Create Your Own Love Story


If you want your relationship to soar and sing then you need to begin by accepting responsibility for where you are right now. You need to become the creator and author of your destiny. Just image what it would be like to have your own happily-ever-after love story. Hush for a moment the little critic inside of you that says, "It's not possible, or it's not for you."

Just take a few moments to imagine, in as much detail as you can, what that relationship would feel like, what it would look like, what you would do and say, what your partner would do and say.

Know that it is possible to have the "dream" come true. Not that we are going off to live in fantasy land, but here in reality we can have the relationship that we want and are willing to cultivate.
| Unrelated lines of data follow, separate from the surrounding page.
With HSE06 on r²SCAN geometries, we obtain for an O atom (bonded to 2 Ga and 1 Zn; 3.23 Å from the defect) at an O vacancy (charge 0; the missing O was bonded to 2 In, 1 Ga and 1 Zn; nearest metals In at 1.9 Å, Zn at 2.0 Å, Ga at 2.0 Å, In at 2.1 Å and Zn at 3.3 Å) in amorphous-phase InGaZnO4 (remark: such values missed their lab check; a learned potential made the glass) a ¹⁷O C_Q of 4.49 MHz.
Calculations on an O atom (neighbours Ga at 1.84 Å (which has 4 O), Zn at 2.19 Å (4 O), In at 2.26 Å (5 O), In at 2.35 Å (5 O); 2.91 Å from the defect) at an O vacancy (charge 0; the missing O was bonded to 2 In, 1 Ga and 1 Zn; nearest metals Ga at 1.7 Å, In at 2.0 Å, In at 2.2 Å, Zn at 2.2 Å and Zn at 3.1 Å) in In-Ga-Zn oxide (amorphous, 2:1:1 metal atomic ratio) with HSE06 on r²SCAN geometries (remark: such values missed their lab check; a learned potential made the glass; it may ionize in a larger cell) yield a ¹⁷O C_Q of 4.04 MHz and an asymmetry parameter η of the electric field gradient tensor of 0.70.
Calculations on an O atom (bonded to 1 In, 1 Ga and 2 Zn; to 1 Ga and 2 Zn without the defect; 2.44 Å from the defect) at interstitial H (charge -1; as H on metal; nearest metals Ga at 1.6 Å, Ga at 2.4 Å, Zn at 2.4 Å, Zn at 2.9 Å and In at 3.2 Å) in amorphous In-Ga-Zn oxide (In:Ga:Zn = 5:1:6) with DFT (r2SCAN) (remark: such values missed their lab check; a learned potential made the glass; usually not the lowest form at this charge) yield a ¹⁷O C_Q of -3.38 MHz and an asymmetry parameter η of the electric field gradient tensor of 0.49.
Calculations on an O atom (bonded to 3 In and 1 Zn at 2.07 to 2.18 Å) in In-Ga-Zn oxide (amorphous, 2:1:2 metal atomic ratio) (quenched sample no. 4, free of defects) with HSE06 on r²SCAN geometries (remark: such values missed their lab check; a learned potential made the glass) yield a ¹⁷O C_Q of 1.83 MHz.
With DFT (r2SCAN), we obtain for an O atom (bonded to 4 In; 3.00 Å from the defect) at interstitial H (charge -1; as a hydroxyl; nearest metals In at 2.4 Å, In at 2.5 Å, In at 2.6 Å, In at 2.9 Å and In at 3.1 Å) in In-Ga-Zn oxide (amorphous, 10:1:1 metal atomic ratio) (remark: such values missed their lab check; a learned potential made the glass; it may ionize in a larger cell; metals trap two of the electrons, and in HSE06 such forms are almost never as stable as charge +1) a ¹⁷O C_Q of 2.62 MHz and an asymmetry parameter η of the electric field gradient tensor of 0.69.
Calculations on an O atom (bonded to 1 Ga and 2 Zn; 3.79 Å from the defect) at interstitial H (charge -1; as a hydroxyl; nearest metals In at 2.3 Å, In at 2.5 Å, Zn at 2.5 Å, In at 2.6 Å and In at 2.8 Å) in In-Ga-Zn oxide (amorphous, 4:2:3 metal atomic ratio) with LAK on r²SCAN geometries (remark: such values missed their lab check; a learned potential made the glass; metals trap two of the electrons, and in HSE06 such forms are almost never as stable as charge +1) yield a ¹⁷O C_Q of 4.82 MHz.
With LAK on r²SCAN geometries, we obtain for an O atom (bonded to 3 In and 1 Zn; 3.07 Å from the defect) at an O vacancy holding two H (charge +2; as one H on metal and a hydroxyl; the missing O was bonded to 4 In; nearest metals In at 2.0 Å, In at 2.1 Å, In at 2.4 Å, In at 2.6 Å and In at 3.5 Å) in amorphous indium-zinc oxide (1:1 In:Zn) (remark: such values missed their lab check; a learned potential made the glass) a ¹⁷O C_Q of 2.70 MHz.
With LAK on r²SCAN geometries, we obtain for an O atom (bonded to 1 In and 2 Ga at 1.85 to 2.06 Å) in amorphous indium-gallium oxide (1:5 In:Ga) (quenched sample no. 1, free of defects) (remark: such values missed their lab check; a learned potential made the glass) a ¹⁷O C_Q of 4.75 MHz.
Calculations on an O atom (bonded to 2 Ga and 1 Zn; 3.07 Å from the defect) at interstitial H (charge +1; as a hydroxyl; nearest metals Ga at 2.2 Å, Zn at 2.4 Å, Zn at 2.5 Å, Zn at 2.6 Å and Ga at 2.7 Å) in amorphous gallium-zinc oxide (1:1 Ga:Zn) with LAK on r²SCAN geometries (remark: such values missed their lab check; a learned potential made the glass) yield a ¹⁷O C_Q of 4.95 MHz.
With DFT (r2SCAN), we obtain for an O atom (bonded to 4 In; 3.46 Å from the defect) at interstitial H (charge +1; as a hydroxyl; nearest metals Zn at 2.4 Å, In at 2.6 Å, Ga at 2.6 Å, In at 2.8 Å and In at 3.1 Å) in amorphous In-Ga-Zn oxide (In:Ga:Zn = 5:1:3) (remark: such values missed their lab check; a learned potential made the glass) a ¹⁷O C_Q of 2.50 MHz and an asymmetry parameter η of the electric field gradient tensor of 0.62.
Calculations on an O atom (bonded to 2 Ga and 1 Zn; 2.91 Å from the defect) at an O vacancy holding one H (charge +1; as H on metal; the missing O was bonded to 1 In, 1 Ga and 2 Zn; nearest metals Ga at 1.8 Å, Zn at 1.9 Å, In at 2.4 Å, Zn at 2.6 Å and Ga at 3.6 Å) in amorphous In-Ga-Zn oxide (In:Ga:Zn = 1:3:2) with LAK on r²SCAN geometries (remark: such values missed their lab check; a learned potential made the glass) yield a ¹⁷O C_Q of 4.44 MHz.
Calculations on an O atom (bonded to 1 In, 1 Ga and 1 Zn; to 2 In, 1 Ga and 1 Zn without the defect; 3.47 Å from the defect) at interstitial H (charge -1; as a hydroxyl; nearest metals Zn at 2.4 Å, Zn at 2.7 Å, In at 2.7 Å, In at 2.7 Å and In at 2.8 Å) in In-Ga-Zn oxide (amorphous, 1:3:6 metal atomic ratio) with HSE06 on r²SCAN geometries (remark: such values missed their lab check; a learned potential made the glass; metals trap two of the electrons, and in HSE06 such forms are almost never as stable as charge +1; includes a lasting rearrangement of the glass) yield a ¹⁷O C_Q of 4.58 MHz.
Simulation summary

When Sr2H4SeS3 [Cm, monoclinic] is calculated with evGW0@PBEsol, the calculated band gap is 5.46 eV. When Au3Pt2 [R-3m, rhombohedral] ((0001)-plane biaxial strain: -1%) is calculated with r2SCAN, the volume is 16.4 Å³/atom. When YCdRbCl6 [P312, trigonal] is calculated with PET-MAD-S 1.6 (machine-learned potential), the shear modulus (Hill average) is 6.17 GPa, the Young's modulus (Hill average) is 16.25 GPa, the elastic constant C11 is 30.62 GPa, the elastic constant C12 is 15.62 GPa, the elastic constant C13 is 10.73 GPa and the elastic constant C33 is 13.31 GPa. We ran HSE06 on NaICl [P1, triclinic] and found that its volume is 34.1 Å³/atom. We ran HSE03 on Au5Nb [Cmmm, orthorhombic] and found that its calculated band gap is 0.00 eV. When HgMgS2 [I41/amd, tetragonal] is calculated with LDA, the volume is 18.8 Å³/atom. We ran r2SCAN+D4 on Na2CuBi [Cmcm] and found that its calculated band gap is 0.64 eV. We ran LDA on barium sulfate [I41/amd, tetragonal] and found that its elastic constant C11 is 123.7 GPa, its elastic constant C12 is 15.81 GPa, its elastic constant C13 is 48.45 GPa, its elastic constant C33 is 190.6 GPa and its elastic constant C44 is 20.88 GPa. When VBa2O4 [I4/mmm, tetragonal] ((100)-plane biaxial strain: +1%) is calculated with vdW-DF2, the density of states within about 0.2 eV of the Fermi level is 0.484 states/eV per atom, the spin polarisation near the Fermi level is 95.83 % and the largest spin moment on one atom is 0.909 μB. We ran r2SCAN on Al4N3P [P-43m, cubic] and found that its energy of formation is -1.14 eV/atom. We ran HSEsol on TaNbW2C2 [P3m1] and found that its calculated band gap is 0.00 eV. When Gd3C [Immm, orthorhombic] is calculated with PBEsol+SOC, the net moment is 5.65 μB/atom. We ran MACE-MPA-0 (machine-learned potential) on SnGe4Si [P3m1] and found that its energy of formation is 0.06 eV/atom. When AlCuTi [P4/nmm, tetragonal] is calculated with r2SCAN+SOC, the density of states within about 0.2 eV of the Fermi level is 0.608 states/eV per atom. We ran MS1 on VTa2C2 [R-3m, rhombohedral] and found that its density of states within about 0.2 eV of the Fermi level is 0.367 states/eV per atom. We ran PBEsol on Pb3CaF8 [Pm-3m, cubic] and found that its mean electron mass is 2.33 m_e. When HfZrO [P3m1] is calculated with OFR2, the density of states within about 0.2 eV of the Fermi level is 0.267 states/eV per atom and the mean Fermi velocity is 5.746 10⁵ m/s. When lutetium tantalate [Cmc21, orthorhombic] is calculated with SevenNet-l3i5 (machine-learned potential), the volume is 13.4 Å³/atom. Experiment gives LuTaO4 (P2/c) a volume of 11.92 Å³/atom (diffraction). We ran r2SCAN on Ti3HfSi2C6 [P3m1, trigonal] ((0001)-plane biaxial strain: +1.5%) and found that its energy relative to the unstrained cell is 5.851 meV/atom and its mean in-plane stress, positive in tension is 4.853 GPa. When Al3Pd2Y [P6/mmm, hexagonal] is calculated with PET-OMAD-S (machine-learned potential) (remark: without LO-TO splitting), the top optical phonon is 450 cm-1. We ran r2SCAN on antiperovskite tetracobalt nitride (-1% strain applied along the [111] axis) and found that its lattice constant a is 3.702 Å, its density is 8.178 g/cm³, its mean distance to the nearest neighbour is 2.002 Å, its shortest distance from Co to its first shell of neighbours is 1.851 Å, its longest distance from Co to its first shell of neighbours is 2.629 Å and its mean transverse strain is 0.388 %. In experiments on unstrained Co4N (Pm-3m), a = 3.738 Å. When strontium hexafluorozirconate [Fm-3m, cubic] is calculated with LDA, the energy of formation is -4.09 eV/atom. We ran PBEsol on inverse Heusler CoTi2Si (lattice parameters set to Ti2CoGa values) and found that its density of states within about 0.2 eV of the Fermi level is 0.359 states/eV per atom, its mean Fermi velocity is 1.295 10⁵ m/s, its spin polarisation near the Fermi level is 49.32 % and its largest spin moment on one atom is 1.377 μB. We ran GFN1-xTB (tight binding) on Pd8Te [I4/mmm, tetragonal] (+2% strain applied along the [001] axis) (remark: without LO-TO splitting) and found that its top optical phonon is 183 cm-1.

We begin by taking complete responsibility for our relationship at this moment. We completely give up blaming our partner or circumstances for anything. Blaming keeps us stuck and makes us powerless to improve things, since we must sit around waiting for our partner or our circumstances to change.


When we don't take responsibility for creating our own love story, we can sometimes get things backwards. We think that if our partner would only do such and such, we would feel more loving toward them. The problem is that loving feelings follow loving thoughts and actions. When we are critical and judgmental about our partner our loving feelings fly out the door.

Focusing instead on what we love and enjoy about our partner and on how we can show our love for them, in other words increasing our loving thoughts and actions, will increase our loving feelings. Some may say that this is not fair, that they want to be getting more love, not giving more. You need to decide if you will hold stubbornly to that position waiting for your partner to suddenly change (you also may want to consider how that has been working for you to this point) or if you will take charge and create the relationship that you want.

Next we decide to be happy and grateful with what is. We embrace and enjoy our life as it is now, knowing that what we want is just around the corner. There is an eternal truth that we reap what we plant. When we approach our life from a position of happiness and gratitude, we are going to have good and positive things flowing back to us.

When we become the kind of partner that we want to have, our partner is likely to respond in kind. When we think loving thoughts about our partner, when we look for creative ways to consistently show our love for them, when we let our partner know in respectful ways what we need and want from them, when we are grateful and happy with our partner and in life, then our love story will begin to unfold.

When we hold that image, of what we want in our relationship, in our mind, and we approach life in harmony with that ideal, then we are going to create our own love story.